You've also got a great keyboard player here, Yuhki of Ark Storm and other bands, who can also shred, but rarely goes beyond the call of duty, content with doing his actual job and providing a great backdrop for the rest of the band. Masatoshi Ono's vocals are the expected sort of choppy syllabic emotional outburst in higher range that you can expect from a lot of Japan's power or traditional metal acts (via Loudness, Anthem etc), and the rhythm section of bassist Taka and Junichi Sato's drumming brings this all together with a raging power similar to another band he's performed with, the consistent if often underwhelming Concerto Moon.
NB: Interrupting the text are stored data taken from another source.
Relaxed structures: GaAs/In0.1875Al0.5Ga0.3125As on GaAs(001)

Each layer is strained to the substrate's lattice, and an alloy is one quasirandom cell.

A superlattice of the two layers (Al14As48Ga30In4), relaxed in r2SCAN:
96
Lattice="7.9917 0 0 0 7.9917 0 0 0 34.426" pbc="T T T"
Ga 0.002 0 0.648
Ga 3.995 0 0.645
Ga 0.002 3.996 0.66
Ga 3.994 3.996 0.69
As 1.999 0 2.068
As 1.991 3.995 2.087
As 6.001 3.997 2.086
As 5.994 7.99 2.067
Ga 1.996 1.994 3.493
Ga 5.996 1.994 3.492
Ga 1.996 5.997 3.493
Ga 5.996 5.997 3.493
As 0 1.995 4.909
As 3.996 1.996 4.906
As 0 5.996 4.909
As 3.996 5.994 4.906
Ga 0 0 6.323
Ga 3.996 -0.001 6.322
Ga 0 3.995 6.322
Ga 3.996 3.995 6.322
As 1.997 0 7.737
As 5.995 -0.001 7.737
As 1.998 3.995 7.74
As 5.994 3.995 7.74
Ga 1.996 1.995 9.155
Ga 5.995 1.995 9.155
Ga 1.996 5.996 9.155
Ga 5.995 5.996 9.155
As 0 1.996 10.574
As 3.996 1.989 10.566
As 0 5.995 10.574
As 3.996 6.002 10.566
Ga -0.001 0 11.996
Ga 3.996 0 11.999
Ga 0 3.995 11.989
Ga 3.995 3.995 11.96
As 1.995 0 13.418
As 5.996 0 13.418
As 2.013 3.995 13.383
As 5.977 3.995 13.383
Ga 2.008 2.013 14.816
Ga 5.981 2.013 14.818
Ga 2.008 5.978 14.816
Ga 5.982 5.978 14.816
As 0 2.093 16.207
As 7.99 5.9 16.206
As 3.993 1.999 16.261
As 3.995 5.992 16.259
In 7.989 0 17.734
Al -0.001 3.998 17.725
Al 3.995 3.997 17.68
Al 3.995 7.989 17.678
As 2.024 3.993 19.134
As 5.967 3.995 19.133
As 2.121 0.006 19.219
As 5.865 0.001 19.222
Al 2.053 2.016 20.598
Al 5.937 2.015 20.594
Ga 2.056 5.98 20.593
Al 5.94 5.977 20.587
As 7.99 2.001 21.89
As 7.99 5.991 21.893
As 3.996 2.013 22.107
As 4.001 5.979 22.105
In 7.991 -0.001 23.527
In 0 3.996 23.536
Al 3.995 3.997 23.541
Ga 3.995 7.989 23.54
As 2.088 0 25.069
As 5.901 0.004 25.071
As 2.105 3.996 25.055
As 5.885 3.992 25.054
Ga 2.055 2.008 26.475
Al 5.945 2.01 26.474
Ga 2.051 5.983 26.473
Ga 5.942 5.984 26.468
As 0.002 2.09 27.807
As 0 5.907 27.808
As 4.003 1.995 27.97
As 3.997 5.995 27.968
In 0 0.001 29.345
Al 0.004 3.998 29.327
Al 3.996 3.996 29.383
Al 3.994 7.99 29.391
As 1.986 3.995 30.787
As 6.01 3.994 30.784
As 2.082 0.004 30.888
As 5.907 0.001 30.889
Al 5.987 5.97 32.244
Al 2.007 2.023 32.255
Al 5.986 2.022 32.251
Ga 2.007 5.973 32.255
As 0 2.003 33.656
As 3.997 2.023 33.677
As 4.001 5.969 33.678
As 7.989 5.989 33.657
Relaxed structures: In2SeS

The amount of Hg in In2SeS was varied, by putting it in place of one In atom (next to 1 In and 3 Se) in cells of 32 and 8 atoms. In each cell the atoms and the lattice relaxed.

Hg substituting for In (next to 1 In and 3 Se) in In2SeS (P-6m2), 6.25% Hg, spin-polarized, relaxed in PBE+D3(BJ) (GPAW):
{"group": "P3m1", "cell": {"a": 7.937, "c": 16.001}, "sites": [["Hg", "1a", 0, 0, 0.9244], ["In", "1a", 0, 0, 0.0916], ["In", "1b", "1/3", "2/3", 0.4137], ["In", "1b", "1/3", "2/3", 0.5885], ["In", "3d", 0.002, 0.501, 0.0829], ["In", "3d", 0.0076, 0.5038, 0.9087], ["In", "3d", 0.3336, 0.1668, 0.5882], ["In", "3d", 0.3338, 0.1669, 0.4136], ["S", "1a", 0, 0, 0.3437], ["S", "1a", 0, 0, 0.6576], ["S", "3d", 0, 0.5, 0.3432], ["S", "3d", 0.0001, 0.5, 0.6582], ["Se", "1c", "2/3", "1/3", 0.1641], ["Se", "1c", "2/3", "1/3", 0.8337], ["Se", "3d", 0.1643, 0.3285, 0.831], ["Se", "3d", 0.1693, 0.3386, 0.1685]]}

Hg substituting for In (next to 1 In and 3 Se) in In2SeS (P-6m2), 25% Hg, relaxed in PBE+D3(BJ) (GPAW) (doubtful):
8
Lattice="3.971 0 0 -1.9855 3.439 0 0 0 15.8666" pbc="T T T"
In 0 2.293 1.323
Se 1.985 1.146 2.64
S 0 2.293 5.445
In 0 0 6.571
In 0 0 9.366
S 0 2.293 10.483
Se 1.985 1.146 13.154
Hg 0 2.293 14.485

So with all this skill and architecture in place, where does Resurrection go wrong? It doesn't, ever go wrong, it simply lacks the added level of power and grace that results in a memorable collection of songs. From a technical or production standpoint, Galneryus can trade blows with almost any other act in the genre, internationally. It's just not all that captivating. Tracks like "Carry On" thrill with their vibrant, anthem riffing, licks of shred and predictable but polished vocal performance, with a nice breakdown that provides the scintillating atmosphere ripe and ready for shredding, tight drumming and a pretty swell of synthesizer packed in. There are a lot more of these: "Save You", "Fall in the Dark", and "Still Loving You" all mix their instruments and velocity well, and I love picking out all the little nuance in the guitar and keyboard interchange, in particular Yuhki uses a pretty broad range of sounds tastefully. The band can also manage a dynamic instrumental like "Emotions" quite well, from the organ tones a la At Vance to the fluid shredding that spins between mystery and enlightenment.

No real bones to pick here. Resurrection is surely one of the most well rounded and coherent of Galneryus' records to date, and in almost all aspects it's a very good outing that would very much appeal to fans of prog/power metal acts, whether they be the similar Concerto Moon or a range of European bands. Galneryus, in fact, keeps a lot busier in the compositions than their peers, and I doubt you'll grow tired or bored in listening through this. It's very accomplished and good, it just lacks that elusive something extra which would push it over the barrier of: Wow, that just happened. These guys can play!